An Object-lesson.

A brother writing very recently from a certain place where he is laboring in the Lord, after mentioning various cases of marked blessing and consequent additions to the Lord's people, closes his letter thus :"These tokens of blessing are solely in connection with the faithful labors and testimony of the saints here."

Is not that an illustration of the passage of Scripture which is inscribed on our front page as the motto of our little periodical ? The Lord Jesus, ascended on high in triumph, the Deliverer of His people, gives various special gifts to such as He chooses, that they may labor " for the perfecting of the saints unto the work of the ministry, unto the edifying of the body of Christ." That is, that those special gifts may be so used as to prepare and furnish the people of God for every kind of service needful in the body of Christ for its growth and welfare, that it may fulfil its mission as God's witness on earth.

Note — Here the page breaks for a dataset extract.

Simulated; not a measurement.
{"material": "amorphous Lu₁O₁.₂₉N₀.₁₄ on 4H-SiC", "family": "amorphous insulators on GaN and silicon carbide", "design": {"channel": "4H-SiC", "host": "Lu", "guest": null, "share": 0.5, "nitrogen": 0.1}, "what": "one periodic stack of partly crystallised Lu₁O₁.₂₉N₀.₁₄ and 4H-SiC(0001), with two interfaces", "formula": "Lu39C120H24N7O60Si120", "method": "Quenched from the melt with the learned potential PET-MAD, and partly relaxed in r²SCAN with the channel's inner planes held. The barriers use this stack's line-up, HSE06 edges for the channel, and dielectric-dependent PBE0 edges for the vibrating glass. The channel is two mirrored halves, whose backs are capped with hydrogen and face each other across a gap.", "check_against_measurements": {"summary": "Barriers for holes were compared with 18 photoemission values from three groups, mostly of simple oxides on GaN. A change of insulator within one group's values was 0.63 eV off, against 1.03 eV for predicting no change, but among the metal oxides alone it was hardly better than predicting no change. Barriers for electrons failed the same check (1.6 eV off, no better than no change), and oxynitrides, the interface's own dipole and the other properties are unchecked.", "properties": {"barrier for holes": {"bar": "missed, with an error in a change of 0.63 eV, where 0.5 was allowed and predicting no change gives 1.03", "least_change_taken_as_resolved": "0.65 eV"}}, "failed": {"barrier for electrons": "an error in a change of 1.63 eV, against a bar of 0.50 and 1.60 for predicting no change"}}, "known_limit": "Against 12 measured cases on GaN and SiC, ten of this method's conduction edges were within about 0.8 eV, as often high as low. MgO's was about 3 eV too low, and that of an oxide of Al and Ti 1.5 eV too high. So a change in the barrier for electrons between insulators was no better than predicting none.", "caveats": ["By our own rule, a cell is partly crystallised if its cations' strongest Bragg peak is over half a perfect crystal's. Glassy ones have 0.15 to 0.4 of it, and some lie between.", "The hybrid's gaps of these glasses can miss those of real films by about 2 eV either way. Silica's is 9.9 eV against a measured 8.9 (Afanas'ev and Stesmans, 2000), and MgO's barriers on GaN are 2.3 eV for holes and 0.1 for electrons, against a measured 1.2 and 2.8 (Supardan and colleagues, 2019)."], "quench_ps": 13.8, "partly_crystallised": true, "strongest_bragg_peak_of_the_cations": 0.52, "barriers_ev": {"electrons": -1.005, "holes": 2.043}, "r2scan_gap_at_one_k_point_ev": 1.258, "largest_force_left_ev_angstrom": 0.122, "structure_from_learned_potential": {"lattice_angstrom": [[9.228,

How cheering to see thus assemblies of Christ so profited by the labors of Christ's servants as to become instruments of divine blessing all around them ! Such assemblies will not fail to thankfully receive the help of every one whom they recognize as sent by the Lord to serve them; nor will they make a clergy of them . by giving up their own responsibilities to them. Moreover, if there is one kind of sin which weakens the assemblies of Christ more than another, it is that spirit of emulation which leads the special "gifts " to make their labors appear successful. This is a strong temptation, to which every one in the Lord's work is exposed, which ruins those who yield to it, and against which the only effectual remedy is to sincerely and prayerfully seek, not the praise of men, but the praise which is from God. If the soul be honestly bent upon that alone, the blessing He may vouchsafe to give to our labor will not inflate us, for we know it is "not I, but the grace of God which was with me."Nor will drought dismay us, though it may humble us, for our work is in a land "not as the land of Egypt,…where thou sowedst thy seed, and wateredst it with thy foot, as a garden of herbs :but …a land of hills and valleys, which drinketh water of the rain of heaven " (Deut. 11:10, 11).The men of Egypt have the means in their own hands to produce revivals, but the men of Canaan are wholly dependent on Heaven. If God withholds, what can we do but humble ourselves and cry to Him! May He find us honestly and constantly in that holy attitude.